SECTION 13. TAXES. Borrower agrees to reimburse Lender (or pay directly if
instructed by Lender) and any assignee of Lender for, and to indemnify and hold
Lender and any assignee harmless from, all fees (including, but not limited to,
license, documentation, recording and registration fees), and all sales, use,
gross receipts, personal property, occupational, value added or other taxes,
levies, imposts, duties, assessments, charges, or withholdings of any nature
whatsoever, together with any penalties, fines, additions to tax, or interest
thereon (the foregoing collectively "Impositions"), except same as may be
attributable to Lender's income, arising at any time prior to or during the term
of any Notes or of this Security Agreement, or upon termination or early
termination of this Security Agreement and levied or imposed upon Lender
directly or otherwise by any Federal, state or local government in the United
States or by any foreign country or foreign or international taxing authority
upon or with respect to (a) the Collateral, (b) the exportation, importation,
registration, purchase, ownership, delivery, leasing, financing, possession,
use, operation, storage, maintenance, repair, return, sale, transfer of title,
or other disposition thereof, (c) the rentals, receipts, or earnings arising
from the Collateral, or any disposition of the rights to such rentals, receipts,
or earnings, (d) any payment pursuant to this Security Agreement or the Notes,
or (e) this Security Agreement, the Notes or any transaction or any part hereof
or thereof.

SECTION 14. RELEASE OF LIENS. Upon payment of all of the Indebtedness and
performance of all of the Obligations, Lender shall execute UCC termination
statements and such other documents as Borrower shall reasonably request to
evidence the release of Lender's lien relating to the Collateral.

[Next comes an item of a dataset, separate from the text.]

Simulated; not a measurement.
{"formula": "Cu2MnCl5", "space_group": "Cm", "property": "electric field gradients and quadrupole couplings", "method": {"name": "r²SCAN+U+rVV10 (U = 1.7 eV on Mn)", "program": "dft", "known_error": "In our tests on 74 crystals, none a known magnet or with a U, 83 quadrupole couplings lay typically 10% from the measured ones, but small ones can be far off, and in four salts with nearly degenerate d orbitals Fe's Mössbauer splittings were mostly 1.6 to 3 times too large."}, "notes": ["The gradients are for atoms at rest. Vzz is the tensor's principal value of largest size. A coupling is the size of eQVzz/h, for the isotope's tabulated quadrupole moment Q (Stone, IAEA, INDC(NDS)-0833, 2021). A site's number counts its element's sites in the structure's order.", "The gradients are those of the magnetic state, whose order, uneven filling of the orbitals or slight distortion can give a site a gradient or an asymmetry that the structure's symmetry forbids. Where it makes a site's atoms differ, the largest is given. An NQR line leaves out the hyperfine field of that order, which would split it.", "The remaining notes are on the crystal's structure and ground state.", "r²SCAN binds monovalent Cu in halides too weakly against divalent Cu and the metal, by 0.3 to 0.5 eV for each Cu atom in our tests against measurement. So it makes the real CuCl, CuBr and CuI unstable, and halides with less Cu too stable.", "r²SCAN+U+rVV10 can choose the wrong magnetic order, or give one to a crystal that really has none."], "caution": "Some of these results are doubtful; see the notes after them.", "structure": {"cell": {"a": 10.159, "b": 7.816, "c": 5.901, "beta": 128.69}, "sites": [["Cu", "4b", 0, 0.2256, 0], ["Mn", "2a", 0.2031, 0, 0.613], ["Cl", "2a", 0.1726, 0, 0.9808], ["Cl", "2a", 0.517, 0, 0.8745], ["Cl", "2a", 0.9139, 0, 0.1437], ["Cl", "4b", 0.2287, 0.2919, 0.5105]], "relaxed_in": "r²SCAN+U+rVV10 (U = 1.7 eV on Mn)", "starting_structure": "a calculated one from the Alexandria database"}, "values": {"sites": {"Cu": {"Vzz_1e21_V_per_m2": -7.21, "asymmetry": 0.39, "Vzz_axis": "at 78° to its shortest bond (to Cl)", "isotope": "63Cu", "quadrupole_coupling_size_MHz": 38.3, "highest_NQR_line_MHz": 19.7}, "Mn": {"Vzz_1e21_V_per_m2": -2.28, "asymmetry": 0.25, "isotope": "55Mn", "quadrupole_coupling_size_MHz": 18.2, "highest_NQR_line_MHz": 5.39}, "Cl1": {"Vzz_1e21_V_per_m2": -6.54, "asymmetry": 0.73, "isotope": "35Cl", "quadrupole_coupling_size_MHz": 12.9, "highest_NQR_line_MHz": 7.01}, "Cl2": {"Vzz_1e21_V_per_m2": 12.7, "asymmetry": 0.52, "isotope": "35Cl", "quadrupole_coupling_size_MHz": 25.1, "highest_NQR_line_MHz": 13.1}, "Cl3": {"Vzz_1e21_V_per_m2": 4.64, "asymmetry": 0.9, "isotope": "35Cl", "quadrupole_coupling_size_MHz": 9.18, "highest_NQR_line_MHz": 5.17}, "Cl4": {"Vzz_1e21_V_per_m2": 12.6, "asymmetry": 0.74, "isotope": "35Cl", "quadrupole_coupling_size_MHz": 24.9, "highest_NQR_line_MHz": 13.6}}}, "ground_state": {"method": "r²SCAN+U+rVV10", "program": "dft", "energy_above_hull_meV_per_atom": 104, "magnetic_order": "antiferromagnetic", "kind_of_order_is_decided_in_this_method": false}, "notes_on_the_results": {"notes": ["By Löwdin's projections, Cu's d orbitals hold 9.63 electrons, and dxy + dx²−y² − (dxz + dyz)/2 − dz² is −0.29, with z along the axis of Vzz. These counts move charge from anions to cations, so they compare only between sites with like neighbours, and to about 0.03 electron. A positive imbalance makes Vzz more positive, but uneven p orbitals, which aren't counted, often outweigh it.", "At Mn, Cl1, Cl2, Cl3 and Cl4, a coarser mesh of k-points may change the gradient by up to a quarter, or by 0.04 × 10²¹ V/m² where it is small.", "Where the asymmetry is near 1, Vzz's sign and axis say little.", "The remaining notes are on the crystal's structure and ground state.", "The crystal's relaxation moved far from the starting structure.", "The magnetic order is undecided, since the lowest states are too close to rank with confidence.", "The electrons with a U may settle in several states, and this is the lowest that a search found in this cell.", "The crystal comes out as a metal with its U, which suits insulators: a U favours moments, and an order of charges or orbitals that would open a gap can be missed."]}, "run_times": {"this_property": ["r²SCAN+U+rVV10 single point with electric field gradients, 2 runs (16 atoms, spin-polarised): 98 s (300 k-points) and 2.9 min (512 k-points) on 16 vCPUs (Intel Xeon).", "r²SCAN+U+rVV10 single point (16 atoms, 120 k-points, spin-polarised): 62 s on 16 vCPUs (Intel Xeon).", "Together these used 89 vCPU-minutes."]}}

SECTION 15. ASSIGNMENT. WITHOUT LENDER'S PRIOR WRITTEN CONSENT WHICH CONSENT
WILL NOT BE UNREASONABLY WITHHELD OR DELAYED, BORROWER SHALL NOT (a) ASSIGN,
TRANSFER, PLEDGE, HYPOTHECATE OR OTHERWISE DISPOSE OF THIS SECURITY AGREEMENT,
ANY NOTE, ANY COLLATERAL, OR ANY INTEREST THEREIN, (b) LEASE OR LEND COLLATERAL
OR PERMIT IT TO BE USED BY ANYONE OTHER THAN BORROWER OR BORROWER'S EMPLOYEES,
CONTRACTORS AND AGENTS OR (c) MERGE INTO, CONSOLIDATE WITH OR CONVEY OR TRANSFER
ITS PROPERTIES SUBSTANTIALLY AS AN ENTIRETY TO ANY OTHER PERSON OR ENTITY.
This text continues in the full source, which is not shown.